Google has useful analytics tools to help webmasters track visitors through their google search console. Once a popular page has been identified through analytics, google trends can be used to come up with with equally popular content. we explore how to use these two tools from a live case study from the Pericror website. In early April, we created our own collection of popular Zoom video backgrounds. This one off blog post would have been the only page we created, however by monitoring the google search console we were able to identify it as an opportunity for visitor growth. Looking at our search console in early April we noticed a sudden increase in traffic:
Which we could partially attribute to a recently made post on Zoom backgrounds contributing new page views:
We identified zoom backgrounds as a potential trend to follow on. By using google trend’s related queries feature, we found that zoom background images were the most popular related query:
This lead us to refocus from zoom video backgrounds to zoom image backgrounds.

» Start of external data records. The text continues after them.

Simulation summary

Within r²SCAN + spin-orbit coupling, Rh₃SBr₇ in P3m1 is found to have a r2SCAN+SOC band gap of 1.16 eV. Within r²SCAN+U, MoCr₂F₈ in C2/m is found to have a magnetic moment at the Cr site of 2.76 μ_B and a magnetic moment at the Mo site of -1.73 μ_B. Within r²SCAN+rVV10, InTl₂Rb₃Cl₆ in C2/m is found to have an electron mass 19° off the [10−1] direction of 0.64 m_0 and a me* perpendicular to that axis of 0.46 m_0. Within r²SCAN, AuSrAs in P6₃/mmc is found to have a number of electrons in occupied 5d states per Au atom of 9.7, a mean energy of the filled gold 5d states measured from the Fermi level of -5.37 eV, a number of electrons in occupied 4s states per As atom of 1.8, a mean energy of the filled arsenic 4s states measured from the Fermi level of -11.59 eV, a number of electrons in occupied 4p states per As atom of 4.4 and a mean energy of the filled arsenic 4p states measured from the Fermi level of -3.37 eV.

Simulation summary

Compound	Space group	Method	Average LO phonon energy [meV]
tetragonal La₂AlO₃N	I4mm	DFT-r2SCAN	67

DFT results

We ran EAM (force field) on TiMoCo2Al4 (Pmm2) and found that its atomic volume is 15 Å³ per atom. When trigonal ordered CdS0.5Se0.5 (P3m1) is calculated with DFT-PBE, the atomic volume is 28 Å³ per atom. We ran PBE+D3(BJ) on hexagonal PbHgSe2 (P-6m2) (at 2 GPa) and found that its atomic volume is 32 Å³ per atom. As measured, unstrained IrO2 (P42/mnm) has a volume of 10.68 Å³/atom (diffraction). When rutile IrO2 (-3% uniaxial strain along [110]) is calculated with r2SCAN+SOC, the atomic volume is 10 Å³ per atom. When orthorhombic Sr2BiTaO6 (Pmm2) is calculated with DFT-r2SCAN, the atomic volume is 17 Å³ per atom. When cubic HfCuAl (F-43m) is calculated with DFT-PBEsol, the formation energy per atom is -0.3 eV per atom. We ran HSE06@PBE on Na2TeO3 (Pma2) (-0.75% uniaxial strain along [100]) and found that its calculated band-gap energy is 3.6 eV. When tetragonal Sn5MgS6 (P4mm) is calculated with r2SCAN+rVV10, the CBM effective mass is 1.02 m_e. As measured, TiO2 (anatase, I41/amd) has a smallest direct gap of 3.5 eV. When TiO2 (P42/nmc) is calculated with GW (G₀W₀@LDA), the calculated lowest direct band-gap energy E_dir is 3.932 eV. We ran DFT-PBEsol on LuAlHfO5 (Amm2) and found that its atomic volume is 13 Å³ per atom. As measured, NaCuSe (P4/nmm) has a volume of 19.11 Å³/atom (diffraction). When tetragonal NaCuSe (P4/nmm) is calculated with DFT-PBE, the atomic volume is 19 Å³ per atom. We ran r2SCAN+rVV10 on monoclinic ordered Zn0.5Cd0.5In2Se4 (C2) and found that its calculated lowest direct band-gap energy E_dir is 1.392 eV.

WSi2, (101) film, about 9 Å thick, with As for the outermost Si; DFT (PBEsol); electron work function: 4.63 eV
CdO, film, in (110) orientation,, approximately 8 Å thick, with Hg on the outermost Cd sites; DFT (PBEsol) (remark: doubtful); electron work function: 5.44 eV
HgSiCSe, free-standing 2D crystal, +1.5% in-plane biaxial strain; DFT (PBE); N(E) within ~0.4 eV of EF: 0.346 states/eV per atom
vulcanite (CuTe) in Pmmn, no. 59, neutral Cu vacancy, 32-atom simulation cell, Cu-rich chemical potentials; PBE+D3(BJ); E_f: 0.37 eV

First-principles data

When Li2Pt7Pd7 (Cm) (+1.6% biaxial strain in the (010) plane) is calculated with PET-OMat-S (machine-learned potential), the strain energy is 6.621 meV atom⁻¹ and the mean in-plane stress σ_∥ (positive = tensile) is 4.367 GPa.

Calculated properties

1. amorphous multicomponent oxide with In, Ga and Zn cations in a mole ratio of 10:1:1, In atom (bonded to 5 O at 2.06 to 2.29 Å), defect-free, melt-quenched sample 1: r2SCAN (remark: such values missed their lab check, which had only other elements; a learned potential made the glass; the sign means little, as η is near 1) quadrupole coupling C_Q of ¹¹⁵In 181 MHz, field-gradient asymmetry η 0.99
2. amorphous-phase InGaZnO4, In atom (bonded to 5 O; 2.99 Å from the defect) at interstitial H (charge +1; as a hydroxyl; nearest metals Ga at 2.3 Å, Zn at 2.6 Å, In at 2.8 Å, In at 2.9 Å and In at 3.0 Å): r2SCAN (remark: such values missed their lab check, which had only other elements; a learned potential made the glass; includes a lasting rearrangement of the glass) quadrupole coupling C_Q of ¹¹⁵In 234 MHz, field-gradient asymmetry η 0.74
3. amorphous multicomponent oxide with In, Ga and Zn cations in a mole ratio of 2:2:1, In atom (bonded to 6 O; 2.99 Å from the defect) at interstitial H (charge -1; as H on metal; nearest metals Ga at 1.8 Å, In at 2.0 Å, In at 2.7 Å, In at 3.0 Å and Ga at 3.0 Å): HSE06 on r2SCAN geometries (remark: such values missed their lab check, which had only other elements; a learned potential made the glass; usually not the lowest form at this charge) quadrupole coupling C_Q of ¹¹⁵In -298 MHz
4. amorphous-phase In2O3, In atom (bonded to 6 O; 2.84 Å from the defect) at interstitial H (charge -1; as a hydroxyl; nearest metals In at 2.6 Å, In at 2.7 Å, In at 2.8 Å, In at 2.8 Å and In at 3.1 Å): LAK on r2SCAN geometries (remark: such values missed their lab check, which had only other elements; a learned potential made the glass; it may ionize in a larger cell; metals trap two of the electrons, and in HSE06 such forms are almost never as stable as charge +1; includes a lasting rearrangement of the glass) quadrupole coupling C_Q of ¹¹⁵In -185 MHz
5. amorphous multicomponent oxide with In, Ga and Zn cations in a mole ratio of 4:1:1, In atom (bonded to 6 O; 3.75 Å from the defect) at an O vacancy (charge +2; the missing O was bonded to 3 In and 1 Ga; nearest metals In at 2.2 Å, In at 2.4 Å, Ga at 2.6 Å, In at 2.8 Å and In at 3.8 Å): r2SCAN (remark: such values missed their lab check, which had only other elements; a learned potential made the glass) quadrupole coupling C_Q of ¹¹⁵In 267 MHz, field-gradient asymmetry η 0.26
6. amorphous In-Ga oxide (In:Ga = 3:1), In atom (bonded to 6 O; 2.76 Å from the defect) at an O vacancy holding two H (charge 0; as two H on metals; the missing O was bonded to 3 In; nearest metals In at 1.9 Å, In at 2.1 Å, In at 2.1 Å, In at 3.7 Å and In at 3.7 Å): LAK on r2SCAN geometries (remark: such values missed their lab check, which had only other elements; a learned potential made the glass) quadrupole coupling C_Q of ¹¹⁵In -194 MHz
7. amorphous In-Ga-Zn oxide (In:Ga:Zn = 2:1:2), In atom (bonded to 6 O; 2.91 Å from the defect) at interstitial H (charge -1; as a hydroxyl; nearest metals Ga at 2.3 Å, In at 2.4 Å, Zn at 2.7 Å, In at 2.7 Å and Zn at 2.8 Å): HSE06 on r2SCAN geometries (remark: such values missed their lab check, which had only other elements; a learned potential made the glass; it may ionize in a larger cell; metals trap two of the electrons, and in HSE06 such forms are almost never as stable as charge +1) quadrupole coupling C_Q of ¹¹⁵In 124 MHz
8. amorphous multicomponent oxide with In, Ga and Zn cations in a mole ratio of 5:1:3, In atom (bonded to 6 O; 3.82 Å from the defect) at an O vacancy holding one H (charge +1; as H on metal; the missing O was bonded to 3 In and 1 Zn; nearest metals In at 1.9 Å, In at 2.5 Å, In at 2.5 Å, Zn at 2.6 Å and In at 3.3 Å): HSE06 on r2SCAN geometries (remark: such values missed their lab check, which had only other elements; a learned potential made the glass; includes a lasting rearrangement of the glass) quadrupole coupling C_Q of ¹¹⁵In 110 MHz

First-principles data

## a-Al2O3 with a surface OH coverage of 7.2 per nm², reaction [C4H7O2]* + Mo(CO)6 → [C4H7O2]Mo(CO)5* + CO at a full inhibitor layer of butanoic acid (bound by nPrCOOH + OH* → C4H7O2* + H2O; 4.5 per nm²), less one molecule per cell,, A = 1.11 nm² per cell
optB88-vdW//r2SCAN+rVV10 results
remark: not checked against measurements; an unconfirmed saddle; one patch of a glass that a learned potential made; the reference layer relaxed to a lower form; the slab has a lower form
apparent barrier (transition state vs. separated reactants): 0.51 eV
activation barrier from the adsorbed state: 1.61 eV

## amorphous Si3N4 with 4.3×10¹⁴ cm⁻² NH2 and 4.3×10¹⁴ cm⁻² NH, reaction N-H* + Ru(tmm)(CO)3 → N-Ru(CO)3(tmm·H)* (Ru(tmm)(CO)3 = tricarbonyl(trimethylenemethane)ruthenium) at a full inhibitor layer of acetylacetone (enol) (bound by Hacac + NH2* → C5H7O2* + NH3; 3.4 per nm²), less one molecule per cell,, A = 1.16 nm² per cell
r2SCAN+rVV10 results
remark: not checked against measurements; its edge-sharing tetrahedra may be unusually reactive; one patch of a glass that a learned potential made; the slab has a lower form
apparent barrier (transition state vs. separated reactants): 2.10 eV
activation barrier from the adsorbed state: 2.75 eV
TS energy on the inhibited surface relative to that on the uninhibited surface, each at its best site: 1.72 eV

## SiO2 (amorphous, dried, strained exposed Si, 1.4 free OH/nm²), reaction [C4H9S]* + MoCl5 → Cl* + [C4H9S]MoCl4 at a full inhibitor layer of butanethiol (bound by BuSH → C4H9S* + H*; 0.7 per nm²), A = 1.45 nm² per cell
optB88-vdW//r2SCAN+rVV10 results
remark: not checked against measurements; an unconfirmed saddle; one patch of a glass that a learned potential made; the slab has a lower form
apparent barrier (transition state vs. separated reactants): -0.06 eV
activation barrier from the adsorbed state: 0.92 eV

## bare Ru(0001) surface, reaction [CHO2]* + Hf(NMe2)4 → NMe2* + [CHO2]Hf(NMe2)3* (Hf(NMe2)4 = tetrakis(dimethylamido)hafnium) at a full inhibitor layer of HCOOH (bound by HCOOH → CHO2* + ½ H2; 7.6 per nm²), less one molecule per cell,, A = 1.57 nm² per cell
r2SCAN+rVV10 results
remark: not checked against measurements; from a constrained structure, not a true saddle
apparent barrier (transition state vs. separated reactants): 0.48 eV
activation barrier from the adsorbed state: 1.44 eV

From there, we focused on specific themes for image backgrounds, using google trends to further identify which themes would be most popular by comparing search terms and creating blogs for the most popular ones:
Once we identified a set of themes, we compiled images and created pages. As predicted by google trends, the theme pages were all popular, and soon made up the majority of our visitors:
Our 3 month visitor rolling average had significantly increased from 1.28k clicks and 43.4k impressions to 10k and 326k respectively with an average position of 8.6 indicating we were the front page result for numerous search terms (intentionally identified from google trends):
Having paid attention to our search console results, we were able to catch an important trend that drove numerous visitors to our site and even got us onto the front page results of google for searches such as “lord of the rings zoom background”. With this case study we encourage all webmasters to monitor their web page performance to capitalize on the momentum of a popular post.